#### [Text block]
Many people love Victorian architecture and decor with its red Victorian damask upholstery and drapery fabric. Cape May, New Jersey, and Branson, Missouri, Victorian inns are some of the most well known. But lots of people like other architectural house styles better. Spanish Missions architecture styles are well know in Santa Fe, New Mexico, and throughout California. Other B&Bs are modern architecture homes, reflecting early modern, late modern and postmodern architecture. This bed and breakfast style is scattered across the country and becoming a more prevalent style as B&Bs become more prevalent. Be sure to create a market niche and guest experience that will bring your guests back time and again to enjoy the B&B Style you choose.

Dispelling Myths:

B&B Styles: The Painted Lady vs The Modern Gal

Do you think that a B&B "must" be in a Victorian house? Does that attract you to the business or repel you? I have heard many people comment that they would love to be a B&B innkeeper, except they hate Victorian so just can't bring themselves to pursue their dream further. What a shame! I also have heard many B&B guests comment on the challenge of finding non-Victorian B&Bs to frequent. That sounds like an opportunity to me!

#### [Required action]
Answer these questions from the text on B&B styles above.
1. Which two places are named as having some of the best-known Victorian inns?
2. Which three kinds of architecture do the modern B&B homes reflect?
3. What challenge has the writer heard many B&B guests comment on?

#### [Dataset]
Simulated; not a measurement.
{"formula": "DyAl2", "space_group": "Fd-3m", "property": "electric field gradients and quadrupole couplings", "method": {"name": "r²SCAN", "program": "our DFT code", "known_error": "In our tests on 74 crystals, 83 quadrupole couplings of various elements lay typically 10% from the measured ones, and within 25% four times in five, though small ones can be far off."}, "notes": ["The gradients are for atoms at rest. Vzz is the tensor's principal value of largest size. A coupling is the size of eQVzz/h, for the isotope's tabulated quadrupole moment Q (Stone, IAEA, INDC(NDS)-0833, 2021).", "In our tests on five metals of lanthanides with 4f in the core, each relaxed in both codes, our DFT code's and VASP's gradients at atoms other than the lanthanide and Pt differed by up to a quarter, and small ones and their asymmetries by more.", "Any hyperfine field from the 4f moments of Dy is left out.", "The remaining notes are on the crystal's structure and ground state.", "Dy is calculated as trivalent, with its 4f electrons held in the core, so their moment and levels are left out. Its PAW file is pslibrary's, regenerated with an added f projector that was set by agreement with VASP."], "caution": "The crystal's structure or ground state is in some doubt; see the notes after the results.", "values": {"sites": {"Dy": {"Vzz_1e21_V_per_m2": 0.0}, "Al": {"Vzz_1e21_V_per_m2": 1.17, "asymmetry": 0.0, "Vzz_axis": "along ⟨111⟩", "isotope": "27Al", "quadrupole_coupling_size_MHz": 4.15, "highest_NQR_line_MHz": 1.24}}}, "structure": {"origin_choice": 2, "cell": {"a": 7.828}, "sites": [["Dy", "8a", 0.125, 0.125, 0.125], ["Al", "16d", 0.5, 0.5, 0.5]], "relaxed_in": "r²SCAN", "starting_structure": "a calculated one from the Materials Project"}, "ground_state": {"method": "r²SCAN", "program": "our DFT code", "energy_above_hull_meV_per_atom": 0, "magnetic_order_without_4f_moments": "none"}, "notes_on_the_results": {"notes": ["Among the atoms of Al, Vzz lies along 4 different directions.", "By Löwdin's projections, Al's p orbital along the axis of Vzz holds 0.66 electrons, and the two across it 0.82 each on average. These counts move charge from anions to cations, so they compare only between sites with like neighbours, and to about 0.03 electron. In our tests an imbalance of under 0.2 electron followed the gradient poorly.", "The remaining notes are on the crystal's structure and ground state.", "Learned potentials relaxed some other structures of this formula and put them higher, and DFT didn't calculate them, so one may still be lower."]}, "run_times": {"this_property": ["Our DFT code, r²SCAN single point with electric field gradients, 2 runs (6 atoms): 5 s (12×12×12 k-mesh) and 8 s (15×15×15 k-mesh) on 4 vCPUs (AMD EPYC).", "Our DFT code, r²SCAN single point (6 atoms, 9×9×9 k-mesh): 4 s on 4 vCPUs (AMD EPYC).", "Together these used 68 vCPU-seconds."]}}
==
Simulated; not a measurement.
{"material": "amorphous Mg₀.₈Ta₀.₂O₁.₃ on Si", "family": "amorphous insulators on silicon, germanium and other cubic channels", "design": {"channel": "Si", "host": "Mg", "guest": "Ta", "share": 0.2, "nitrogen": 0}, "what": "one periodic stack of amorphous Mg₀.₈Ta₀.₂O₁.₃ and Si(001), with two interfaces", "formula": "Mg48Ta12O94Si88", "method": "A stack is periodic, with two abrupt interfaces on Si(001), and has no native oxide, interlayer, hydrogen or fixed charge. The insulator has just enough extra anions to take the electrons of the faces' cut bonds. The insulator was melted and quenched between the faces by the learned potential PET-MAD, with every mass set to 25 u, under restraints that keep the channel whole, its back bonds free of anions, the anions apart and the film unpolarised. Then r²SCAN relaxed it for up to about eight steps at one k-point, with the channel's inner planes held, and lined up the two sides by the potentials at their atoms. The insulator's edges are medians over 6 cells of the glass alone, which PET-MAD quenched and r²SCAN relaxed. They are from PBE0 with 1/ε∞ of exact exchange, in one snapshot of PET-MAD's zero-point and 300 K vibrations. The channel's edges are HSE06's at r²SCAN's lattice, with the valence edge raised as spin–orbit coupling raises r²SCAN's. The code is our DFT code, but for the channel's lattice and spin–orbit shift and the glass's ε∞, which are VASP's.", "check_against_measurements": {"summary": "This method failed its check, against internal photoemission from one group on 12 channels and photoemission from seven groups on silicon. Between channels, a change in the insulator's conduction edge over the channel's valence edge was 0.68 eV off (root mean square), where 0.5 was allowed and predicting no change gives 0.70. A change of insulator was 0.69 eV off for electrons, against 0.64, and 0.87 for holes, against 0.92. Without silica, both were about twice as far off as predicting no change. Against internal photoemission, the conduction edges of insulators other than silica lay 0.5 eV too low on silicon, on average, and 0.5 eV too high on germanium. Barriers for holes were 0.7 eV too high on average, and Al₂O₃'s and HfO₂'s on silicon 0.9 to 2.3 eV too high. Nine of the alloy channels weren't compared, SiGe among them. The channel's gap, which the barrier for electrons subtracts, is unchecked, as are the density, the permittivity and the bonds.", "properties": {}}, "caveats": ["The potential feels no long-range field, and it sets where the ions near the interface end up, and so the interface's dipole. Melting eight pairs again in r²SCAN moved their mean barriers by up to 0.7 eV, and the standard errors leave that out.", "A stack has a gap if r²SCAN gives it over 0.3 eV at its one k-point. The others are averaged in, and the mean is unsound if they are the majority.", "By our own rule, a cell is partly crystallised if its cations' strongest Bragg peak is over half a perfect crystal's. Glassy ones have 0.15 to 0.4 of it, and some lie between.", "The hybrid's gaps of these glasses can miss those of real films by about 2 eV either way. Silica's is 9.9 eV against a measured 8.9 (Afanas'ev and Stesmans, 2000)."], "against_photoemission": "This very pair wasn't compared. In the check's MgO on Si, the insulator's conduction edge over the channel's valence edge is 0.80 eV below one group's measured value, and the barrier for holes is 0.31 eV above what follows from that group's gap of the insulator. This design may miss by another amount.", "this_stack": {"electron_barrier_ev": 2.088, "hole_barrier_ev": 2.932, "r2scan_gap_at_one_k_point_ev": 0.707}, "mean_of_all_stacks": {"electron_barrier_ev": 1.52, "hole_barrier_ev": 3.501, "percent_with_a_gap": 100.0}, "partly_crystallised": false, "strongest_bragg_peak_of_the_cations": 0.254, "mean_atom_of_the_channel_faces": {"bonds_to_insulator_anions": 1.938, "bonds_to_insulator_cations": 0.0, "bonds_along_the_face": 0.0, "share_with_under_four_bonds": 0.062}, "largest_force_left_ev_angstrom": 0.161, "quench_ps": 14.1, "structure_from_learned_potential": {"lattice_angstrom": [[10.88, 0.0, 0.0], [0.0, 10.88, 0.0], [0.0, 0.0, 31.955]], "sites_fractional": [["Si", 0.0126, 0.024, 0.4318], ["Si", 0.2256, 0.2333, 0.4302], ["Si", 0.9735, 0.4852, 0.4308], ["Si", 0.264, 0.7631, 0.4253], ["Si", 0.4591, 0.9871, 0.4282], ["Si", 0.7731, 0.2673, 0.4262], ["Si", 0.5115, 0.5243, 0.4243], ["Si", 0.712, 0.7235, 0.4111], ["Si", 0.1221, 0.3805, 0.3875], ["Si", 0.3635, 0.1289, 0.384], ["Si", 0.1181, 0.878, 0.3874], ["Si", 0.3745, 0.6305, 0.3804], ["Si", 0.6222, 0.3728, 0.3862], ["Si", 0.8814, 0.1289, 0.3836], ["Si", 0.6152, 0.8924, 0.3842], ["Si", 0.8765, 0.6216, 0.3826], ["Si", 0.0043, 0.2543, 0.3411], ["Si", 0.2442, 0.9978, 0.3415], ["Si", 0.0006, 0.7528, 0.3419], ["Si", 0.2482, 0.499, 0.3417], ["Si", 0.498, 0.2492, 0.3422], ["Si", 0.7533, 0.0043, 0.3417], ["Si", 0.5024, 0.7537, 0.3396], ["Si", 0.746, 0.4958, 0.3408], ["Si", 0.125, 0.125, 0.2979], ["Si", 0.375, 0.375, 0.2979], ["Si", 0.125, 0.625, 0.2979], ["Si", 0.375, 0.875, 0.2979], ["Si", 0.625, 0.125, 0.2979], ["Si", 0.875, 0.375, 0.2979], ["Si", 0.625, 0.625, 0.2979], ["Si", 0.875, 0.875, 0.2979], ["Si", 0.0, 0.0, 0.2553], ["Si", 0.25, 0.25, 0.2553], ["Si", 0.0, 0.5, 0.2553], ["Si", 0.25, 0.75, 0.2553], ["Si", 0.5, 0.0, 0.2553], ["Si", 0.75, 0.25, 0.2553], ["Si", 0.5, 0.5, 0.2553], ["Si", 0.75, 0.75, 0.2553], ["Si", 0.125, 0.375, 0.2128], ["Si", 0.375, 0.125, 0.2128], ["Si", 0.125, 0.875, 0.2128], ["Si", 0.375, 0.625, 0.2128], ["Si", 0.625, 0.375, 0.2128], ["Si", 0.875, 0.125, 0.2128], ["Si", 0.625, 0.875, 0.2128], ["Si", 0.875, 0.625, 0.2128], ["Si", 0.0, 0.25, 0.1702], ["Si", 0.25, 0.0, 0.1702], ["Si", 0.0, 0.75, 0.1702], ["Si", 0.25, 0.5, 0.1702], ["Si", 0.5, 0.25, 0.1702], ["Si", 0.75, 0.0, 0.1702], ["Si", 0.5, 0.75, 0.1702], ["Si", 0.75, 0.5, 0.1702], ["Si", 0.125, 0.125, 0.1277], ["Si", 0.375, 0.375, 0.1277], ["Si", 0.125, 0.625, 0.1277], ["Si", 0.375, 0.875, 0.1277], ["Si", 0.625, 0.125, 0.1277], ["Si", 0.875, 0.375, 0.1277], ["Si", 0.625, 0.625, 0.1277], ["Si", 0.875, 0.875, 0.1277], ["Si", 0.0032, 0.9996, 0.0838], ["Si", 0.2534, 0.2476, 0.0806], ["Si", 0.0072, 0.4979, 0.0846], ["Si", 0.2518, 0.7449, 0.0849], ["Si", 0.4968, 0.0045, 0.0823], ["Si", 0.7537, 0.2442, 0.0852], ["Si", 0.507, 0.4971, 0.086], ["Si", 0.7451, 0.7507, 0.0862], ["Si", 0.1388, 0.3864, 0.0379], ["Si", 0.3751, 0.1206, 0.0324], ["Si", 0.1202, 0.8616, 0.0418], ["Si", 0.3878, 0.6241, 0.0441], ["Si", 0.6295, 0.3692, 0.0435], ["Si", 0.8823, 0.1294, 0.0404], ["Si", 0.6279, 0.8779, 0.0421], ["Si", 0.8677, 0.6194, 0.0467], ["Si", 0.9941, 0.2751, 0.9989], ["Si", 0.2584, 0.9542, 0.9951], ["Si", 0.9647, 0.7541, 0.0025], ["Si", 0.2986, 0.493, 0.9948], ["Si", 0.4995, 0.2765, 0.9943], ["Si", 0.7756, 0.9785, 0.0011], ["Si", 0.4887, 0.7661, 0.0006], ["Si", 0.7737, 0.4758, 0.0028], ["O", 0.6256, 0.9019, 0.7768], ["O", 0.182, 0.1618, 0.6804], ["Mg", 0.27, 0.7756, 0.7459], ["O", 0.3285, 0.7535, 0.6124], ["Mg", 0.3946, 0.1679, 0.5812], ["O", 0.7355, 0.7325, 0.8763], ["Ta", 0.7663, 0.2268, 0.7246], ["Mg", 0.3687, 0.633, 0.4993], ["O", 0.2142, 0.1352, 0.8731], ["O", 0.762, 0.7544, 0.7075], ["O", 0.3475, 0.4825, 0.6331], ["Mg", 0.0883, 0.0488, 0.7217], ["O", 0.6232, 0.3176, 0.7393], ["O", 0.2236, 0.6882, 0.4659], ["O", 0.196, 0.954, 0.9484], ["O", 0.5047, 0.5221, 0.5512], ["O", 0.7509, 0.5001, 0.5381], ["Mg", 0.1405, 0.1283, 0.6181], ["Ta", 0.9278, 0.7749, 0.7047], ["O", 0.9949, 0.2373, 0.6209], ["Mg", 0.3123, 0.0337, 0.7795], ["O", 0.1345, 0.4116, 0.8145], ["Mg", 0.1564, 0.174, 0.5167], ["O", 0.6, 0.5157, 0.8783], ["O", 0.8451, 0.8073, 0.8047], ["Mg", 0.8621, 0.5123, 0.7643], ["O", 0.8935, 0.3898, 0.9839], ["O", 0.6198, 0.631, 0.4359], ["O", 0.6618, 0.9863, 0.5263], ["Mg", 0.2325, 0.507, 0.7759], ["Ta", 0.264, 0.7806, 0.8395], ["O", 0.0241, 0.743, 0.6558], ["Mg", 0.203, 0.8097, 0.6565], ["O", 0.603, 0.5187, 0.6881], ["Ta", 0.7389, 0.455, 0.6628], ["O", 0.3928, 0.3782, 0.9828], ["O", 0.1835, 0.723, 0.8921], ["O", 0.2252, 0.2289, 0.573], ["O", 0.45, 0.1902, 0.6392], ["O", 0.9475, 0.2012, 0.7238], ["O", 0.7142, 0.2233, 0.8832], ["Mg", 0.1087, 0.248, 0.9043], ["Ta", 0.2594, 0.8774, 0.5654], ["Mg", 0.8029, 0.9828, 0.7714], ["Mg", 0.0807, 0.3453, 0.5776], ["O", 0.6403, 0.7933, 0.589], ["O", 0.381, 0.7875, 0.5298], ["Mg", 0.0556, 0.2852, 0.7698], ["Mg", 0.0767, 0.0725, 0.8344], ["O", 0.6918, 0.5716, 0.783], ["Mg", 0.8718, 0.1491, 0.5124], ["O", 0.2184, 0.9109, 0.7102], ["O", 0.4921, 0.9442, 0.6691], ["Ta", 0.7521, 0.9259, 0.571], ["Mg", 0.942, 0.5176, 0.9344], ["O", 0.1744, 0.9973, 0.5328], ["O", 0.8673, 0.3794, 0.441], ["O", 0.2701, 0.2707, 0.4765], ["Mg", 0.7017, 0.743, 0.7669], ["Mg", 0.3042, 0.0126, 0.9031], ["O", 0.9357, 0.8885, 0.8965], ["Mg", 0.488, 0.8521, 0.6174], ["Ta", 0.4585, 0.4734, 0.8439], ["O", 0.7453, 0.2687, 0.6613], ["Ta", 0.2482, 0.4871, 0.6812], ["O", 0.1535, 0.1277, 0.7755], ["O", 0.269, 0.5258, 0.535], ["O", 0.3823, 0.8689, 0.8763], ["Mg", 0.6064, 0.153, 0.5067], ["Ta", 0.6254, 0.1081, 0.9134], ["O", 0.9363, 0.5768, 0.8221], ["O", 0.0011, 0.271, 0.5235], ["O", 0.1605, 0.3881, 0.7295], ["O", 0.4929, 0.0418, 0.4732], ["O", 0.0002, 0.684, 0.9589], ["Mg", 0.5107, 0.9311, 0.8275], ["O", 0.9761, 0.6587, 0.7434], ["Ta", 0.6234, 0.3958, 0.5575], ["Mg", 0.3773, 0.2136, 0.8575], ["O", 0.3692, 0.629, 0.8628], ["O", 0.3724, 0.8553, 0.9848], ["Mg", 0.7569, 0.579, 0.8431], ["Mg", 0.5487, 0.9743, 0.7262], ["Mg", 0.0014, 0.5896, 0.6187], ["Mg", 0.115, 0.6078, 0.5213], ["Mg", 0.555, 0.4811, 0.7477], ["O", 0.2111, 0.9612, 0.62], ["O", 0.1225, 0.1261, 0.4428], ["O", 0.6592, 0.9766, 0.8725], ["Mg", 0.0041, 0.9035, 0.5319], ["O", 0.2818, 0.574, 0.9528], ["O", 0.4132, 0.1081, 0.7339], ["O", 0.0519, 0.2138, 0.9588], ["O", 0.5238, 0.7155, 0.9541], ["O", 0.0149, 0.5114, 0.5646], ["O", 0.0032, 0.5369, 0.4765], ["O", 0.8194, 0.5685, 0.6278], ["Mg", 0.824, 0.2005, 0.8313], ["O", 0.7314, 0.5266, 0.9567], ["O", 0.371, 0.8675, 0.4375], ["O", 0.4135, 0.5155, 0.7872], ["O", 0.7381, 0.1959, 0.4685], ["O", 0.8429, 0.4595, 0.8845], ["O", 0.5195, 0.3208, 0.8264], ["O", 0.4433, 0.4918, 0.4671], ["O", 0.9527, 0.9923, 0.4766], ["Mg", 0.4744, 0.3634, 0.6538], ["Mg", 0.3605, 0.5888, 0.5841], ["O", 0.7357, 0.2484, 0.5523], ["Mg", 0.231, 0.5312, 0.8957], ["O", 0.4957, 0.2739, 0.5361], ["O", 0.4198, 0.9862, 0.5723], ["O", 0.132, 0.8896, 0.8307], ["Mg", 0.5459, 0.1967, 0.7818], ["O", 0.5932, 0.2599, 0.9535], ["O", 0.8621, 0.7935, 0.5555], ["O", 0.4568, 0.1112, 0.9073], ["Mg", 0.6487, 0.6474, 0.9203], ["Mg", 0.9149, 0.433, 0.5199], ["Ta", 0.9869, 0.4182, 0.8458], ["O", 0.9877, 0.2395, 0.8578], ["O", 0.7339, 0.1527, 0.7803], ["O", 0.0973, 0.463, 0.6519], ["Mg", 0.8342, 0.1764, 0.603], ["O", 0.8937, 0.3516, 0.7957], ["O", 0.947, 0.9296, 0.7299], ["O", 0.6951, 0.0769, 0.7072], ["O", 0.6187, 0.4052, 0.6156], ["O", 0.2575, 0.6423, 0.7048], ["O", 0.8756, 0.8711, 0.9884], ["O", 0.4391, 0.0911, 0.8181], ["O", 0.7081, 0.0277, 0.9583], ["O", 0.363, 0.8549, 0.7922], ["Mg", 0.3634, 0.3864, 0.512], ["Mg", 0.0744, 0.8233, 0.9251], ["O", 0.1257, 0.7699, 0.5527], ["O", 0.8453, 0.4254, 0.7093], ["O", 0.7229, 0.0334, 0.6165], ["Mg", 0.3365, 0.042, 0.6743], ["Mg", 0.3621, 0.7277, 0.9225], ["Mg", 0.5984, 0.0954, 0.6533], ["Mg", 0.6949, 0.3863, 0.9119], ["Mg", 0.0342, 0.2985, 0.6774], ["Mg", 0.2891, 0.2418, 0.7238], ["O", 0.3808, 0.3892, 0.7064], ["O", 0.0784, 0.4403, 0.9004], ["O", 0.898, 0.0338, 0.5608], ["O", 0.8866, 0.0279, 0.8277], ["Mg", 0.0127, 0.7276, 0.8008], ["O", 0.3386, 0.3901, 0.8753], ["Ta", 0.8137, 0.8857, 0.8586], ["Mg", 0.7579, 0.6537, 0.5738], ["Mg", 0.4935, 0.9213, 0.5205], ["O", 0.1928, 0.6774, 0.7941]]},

#### [Solution]
1. Cape May, New Jersey, and Branson, Missouri.
2. Early modern, late modern and postmodern architecture.
3. Finding non-Victorian B&Bs to frequent.